*** Text for analysis Section Begins ***

FAQ Search Today's Posts Mark Forums Read
» Video Reviews

» Linux Archive

Linux-archive is a website aiming to archive linux email lists and to make them easily accessible for linux users/developers.


» Sponsor

» Partners

» Sponsor


 
 
LinkBack Thread Tools
 
Old 04-14-2011, 12:47 PM
Bastian Blywis
 
Default watchdog

Hello,

I hope my general questions about the watchdog package belong on this list.

1) Is it really the desired behavior that wd_keepalive is started in
/etc/init.d/watchdog when the watchdog daemon is stopped? If the system shall
be kept from rebooting due to terminating the watchdog process, does it not
suffice to close /dev/watchdog as it is documented in the manual page? It
makes sense if the kernel is compiled with CONFIG_WATCHDOG_NOWAYOUT but
otherwise it does not. (The capabilities could be queried with the
WDIOC_GETSUPPORT ioctl AFAIK.)

From my point of view, when the system administrator explicitely sets
CONFIG_WATCHDOG_NOWAYOUT or provides "nowayout" to the kernel module, he/she
wants the system to reboot if something happens, including an accidental or
intentional stop of the watchdog daemon.

2) The way the watchdog package currently works, it will not always reboot an
unresponsive system. This is related to my comment on bug #499796. For
example, when the system enters rc6 and watchdog is terminated by the init
script, wd_keepalive will seemingly keep the system from rebooting even if the
kernel hangs.

*** Text for analysis Section Ends ***

◆ Task requirements:
According to the forum thread about the watchdog package, which ioctl could be used to query the capabilities? Please give its name.

*** Data under study Section Begins ***

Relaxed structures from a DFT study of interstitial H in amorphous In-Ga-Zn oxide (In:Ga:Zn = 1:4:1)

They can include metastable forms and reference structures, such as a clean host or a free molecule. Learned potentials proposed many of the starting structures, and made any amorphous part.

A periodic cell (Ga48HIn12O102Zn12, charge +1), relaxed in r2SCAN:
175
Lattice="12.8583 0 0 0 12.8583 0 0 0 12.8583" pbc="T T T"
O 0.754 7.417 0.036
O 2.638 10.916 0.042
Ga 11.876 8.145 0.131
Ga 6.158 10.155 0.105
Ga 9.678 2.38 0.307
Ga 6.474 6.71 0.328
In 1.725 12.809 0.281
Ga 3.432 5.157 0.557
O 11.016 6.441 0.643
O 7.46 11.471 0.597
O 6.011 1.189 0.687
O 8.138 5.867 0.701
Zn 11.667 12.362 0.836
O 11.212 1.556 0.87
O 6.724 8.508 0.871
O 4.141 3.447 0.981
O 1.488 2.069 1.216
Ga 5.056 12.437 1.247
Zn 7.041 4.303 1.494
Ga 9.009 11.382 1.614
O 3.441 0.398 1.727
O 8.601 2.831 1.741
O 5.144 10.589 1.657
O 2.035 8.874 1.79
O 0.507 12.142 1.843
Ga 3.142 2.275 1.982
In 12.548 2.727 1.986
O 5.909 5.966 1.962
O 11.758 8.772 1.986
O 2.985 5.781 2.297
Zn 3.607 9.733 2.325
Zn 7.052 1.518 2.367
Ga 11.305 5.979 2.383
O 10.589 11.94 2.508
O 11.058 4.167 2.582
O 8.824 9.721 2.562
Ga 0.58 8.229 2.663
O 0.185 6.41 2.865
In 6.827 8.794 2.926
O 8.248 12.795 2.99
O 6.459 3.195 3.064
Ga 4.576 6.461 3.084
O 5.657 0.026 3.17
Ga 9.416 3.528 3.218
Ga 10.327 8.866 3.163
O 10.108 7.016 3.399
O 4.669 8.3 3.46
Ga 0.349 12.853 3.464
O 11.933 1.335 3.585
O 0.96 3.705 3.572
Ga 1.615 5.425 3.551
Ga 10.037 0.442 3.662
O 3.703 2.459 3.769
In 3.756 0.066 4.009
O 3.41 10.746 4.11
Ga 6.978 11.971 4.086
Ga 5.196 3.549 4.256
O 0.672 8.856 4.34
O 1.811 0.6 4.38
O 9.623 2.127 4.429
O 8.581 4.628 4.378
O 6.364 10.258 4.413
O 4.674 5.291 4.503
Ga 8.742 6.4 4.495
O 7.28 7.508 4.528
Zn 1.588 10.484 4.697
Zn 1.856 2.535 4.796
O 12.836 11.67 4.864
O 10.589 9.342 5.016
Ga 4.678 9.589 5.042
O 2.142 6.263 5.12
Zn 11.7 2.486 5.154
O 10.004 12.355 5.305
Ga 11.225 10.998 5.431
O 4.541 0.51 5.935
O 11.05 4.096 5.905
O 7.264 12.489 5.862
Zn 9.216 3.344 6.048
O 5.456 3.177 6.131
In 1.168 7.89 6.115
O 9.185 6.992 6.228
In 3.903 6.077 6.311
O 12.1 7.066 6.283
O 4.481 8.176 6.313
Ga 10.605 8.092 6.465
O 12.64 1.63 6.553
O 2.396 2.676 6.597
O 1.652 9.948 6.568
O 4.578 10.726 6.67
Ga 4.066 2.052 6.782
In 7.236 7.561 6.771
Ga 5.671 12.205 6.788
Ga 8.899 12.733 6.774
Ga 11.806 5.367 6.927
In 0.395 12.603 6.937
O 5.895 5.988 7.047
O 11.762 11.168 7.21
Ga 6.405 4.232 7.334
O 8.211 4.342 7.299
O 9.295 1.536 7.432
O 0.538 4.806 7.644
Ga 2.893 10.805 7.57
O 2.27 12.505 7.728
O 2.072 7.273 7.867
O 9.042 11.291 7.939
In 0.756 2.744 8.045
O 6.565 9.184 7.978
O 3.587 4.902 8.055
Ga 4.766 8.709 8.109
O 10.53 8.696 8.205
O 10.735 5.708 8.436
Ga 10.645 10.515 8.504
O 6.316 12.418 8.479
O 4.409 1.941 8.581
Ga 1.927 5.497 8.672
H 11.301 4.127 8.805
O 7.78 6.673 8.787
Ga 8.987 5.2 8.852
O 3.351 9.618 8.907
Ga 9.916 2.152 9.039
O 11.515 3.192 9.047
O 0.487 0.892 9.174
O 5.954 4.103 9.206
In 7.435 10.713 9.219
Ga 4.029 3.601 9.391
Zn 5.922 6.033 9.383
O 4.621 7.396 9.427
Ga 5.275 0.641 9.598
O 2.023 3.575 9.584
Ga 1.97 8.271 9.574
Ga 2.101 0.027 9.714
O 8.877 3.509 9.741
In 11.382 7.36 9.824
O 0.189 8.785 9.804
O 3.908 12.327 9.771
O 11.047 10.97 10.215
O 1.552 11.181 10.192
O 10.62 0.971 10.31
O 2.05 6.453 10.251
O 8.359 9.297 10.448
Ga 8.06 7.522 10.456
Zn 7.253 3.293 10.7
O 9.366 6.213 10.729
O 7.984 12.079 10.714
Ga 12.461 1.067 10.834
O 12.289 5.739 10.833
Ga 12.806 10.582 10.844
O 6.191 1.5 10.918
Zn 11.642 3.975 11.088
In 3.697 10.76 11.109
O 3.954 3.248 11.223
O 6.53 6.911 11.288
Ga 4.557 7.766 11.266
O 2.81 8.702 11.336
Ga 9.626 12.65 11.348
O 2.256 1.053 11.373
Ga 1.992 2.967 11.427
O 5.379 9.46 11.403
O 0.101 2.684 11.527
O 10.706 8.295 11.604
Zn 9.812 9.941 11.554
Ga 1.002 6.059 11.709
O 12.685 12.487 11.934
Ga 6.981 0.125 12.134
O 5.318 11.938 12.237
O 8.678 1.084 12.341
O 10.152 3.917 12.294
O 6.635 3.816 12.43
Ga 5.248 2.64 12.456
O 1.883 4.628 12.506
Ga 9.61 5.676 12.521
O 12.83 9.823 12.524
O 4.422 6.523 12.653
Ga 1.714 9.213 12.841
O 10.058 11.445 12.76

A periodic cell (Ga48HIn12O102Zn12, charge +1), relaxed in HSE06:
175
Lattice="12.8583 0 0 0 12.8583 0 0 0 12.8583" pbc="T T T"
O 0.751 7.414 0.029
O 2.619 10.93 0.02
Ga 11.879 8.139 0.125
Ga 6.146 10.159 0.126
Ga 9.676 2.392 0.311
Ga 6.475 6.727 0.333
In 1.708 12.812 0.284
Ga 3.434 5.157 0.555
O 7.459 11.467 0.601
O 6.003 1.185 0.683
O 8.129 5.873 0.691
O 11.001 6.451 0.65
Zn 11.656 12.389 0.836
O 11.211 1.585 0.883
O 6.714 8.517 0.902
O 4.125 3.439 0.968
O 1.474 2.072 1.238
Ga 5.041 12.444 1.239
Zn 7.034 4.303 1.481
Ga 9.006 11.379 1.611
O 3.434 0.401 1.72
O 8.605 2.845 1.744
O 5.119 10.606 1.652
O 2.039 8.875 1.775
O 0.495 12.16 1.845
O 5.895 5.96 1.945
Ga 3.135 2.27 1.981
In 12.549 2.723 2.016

*** Data under study Section Ends ***

◆ Task solution:
WDIOC_GETSUPPORT